The hypothesis of weak scale supersymmetry ameliorates the gauge hierarchy problem, yields gauge couplings consistent with grand unification, and when augmented by R-parity conservation, provides natural candidates for the observed dark matter (DM). However, experiments at the LHC have not turned up any direct evidence for the existence of superpartners, seemingly in conflict with early expectations that suggested that superymmetry would be revealed even at LEP2 or the Tevatron. We critically re-evaluate the arguments that led to these expectations and conclude that phenomenologically viable SUSY spectra with no worse that a few percent fine-tuning are perfectly possible.

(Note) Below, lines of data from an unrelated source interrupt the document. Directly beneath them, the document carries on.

{"formula": "NiFe2O4 (spinel, 0 K)", "source": "measured", "saturation magnetisation [T]": 0.377}
{"formula": "Y3Fe5O12 (Ia-3d, film, garnet, pure film, approximate value)", "source": "measured", "saturation magnetisation [T]": 0.175}
{"formula": "BaFe12O19 (298 K)", "source": "measured", "saturation magnetisation [T]": 0.47}
{"formula": "Fe (ingot iron, annealed)", "source": "measured", "saturation magnetisation [T]": 2.14}
{"formula": "Co0.7Zn0.3Fe2O4 (Fd-3m, polycrystal, spinel, 223 K)", "source": "measured", "saturation magnetisation [T]": 0.704}
{"formula": "Ni50.4Mn27.9Ga21.7 (10M martensite)", "source": "measured", "saturation magnetisation [T]": 0.623}
{"formula": "Co (P63/mmc, hcp, extrapolated to 0 K, 0 K)", "source": "measured", "saturation magnetisation [T]": 1.778}
{"formula": "Fe0.9235Si0.0765 (4 wt% Si)", "source": "measured", "saturation magnetisation [T]": 1.97}
{"formula": "(Ni0.8Fe0.2)0.975Dy0.025 (film, 30 nm sputtered film on glass, Ta cap)", "source": "measured", "saturation magnetisation [T]": 0.861}
{"formula": "Co (4.2 K)", "source": "measured", "saturation magnetisation [T]": 1.834}
{"formula": "MnAs (approximate, 0 K)", "source": "measured", "saturation magnetisation [T]": 1.1}
{"formula": "MgFe2O4 (Fd-3m, spinel, partly inverse, about 10% Mg tetrahedral, 300 K)", "source": "measured", "saturation magnetisation [T]": 0.15}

While no top-down model that lead to such spectra has as yet emerged, we show that it is nontheless possible to abstract many phenomenological implications of natural supersymmetry. We discuss prospects for SUSY discovery at the (high-luminosity) LHC, and argue that experiments at the proposed high energy LHC operating at 33 TeV would allow a definitive search for natural SUSY. We will also mention the complementary role of experiments at an electron-positron linear collider with a centre-of-mass energy of 600 GeV for elucidating the nature of a SUSY discovery in this framework.

 

Gubser Abstract

p-adic numbers are an elaboration of the arithmetic one uses to reckon days of the week. p-adic AdS/CFT is a formulation of the gauge-string duality where the conformal field theory is defined over p-adic numbers, and anti-de Sitter space is replaced by an infinite regular tree, sometimes called the Bethe lattice. I will explain this new version of AdS/CFT, illustrate with a few computations, and at the end also explain how some old ideas like Kadanoff's spin-blocking fit in elegantly to the p-adic picture.

 

De Alwis Abstract

We discuss the different forms of the functional RG equation and their relation to each other. In particular we suggest a generalized version of the Polchinski equation as an alternative to the Wetterich equation in order to discuss Weinberg's asymptotic safety program for defining quantum gravity.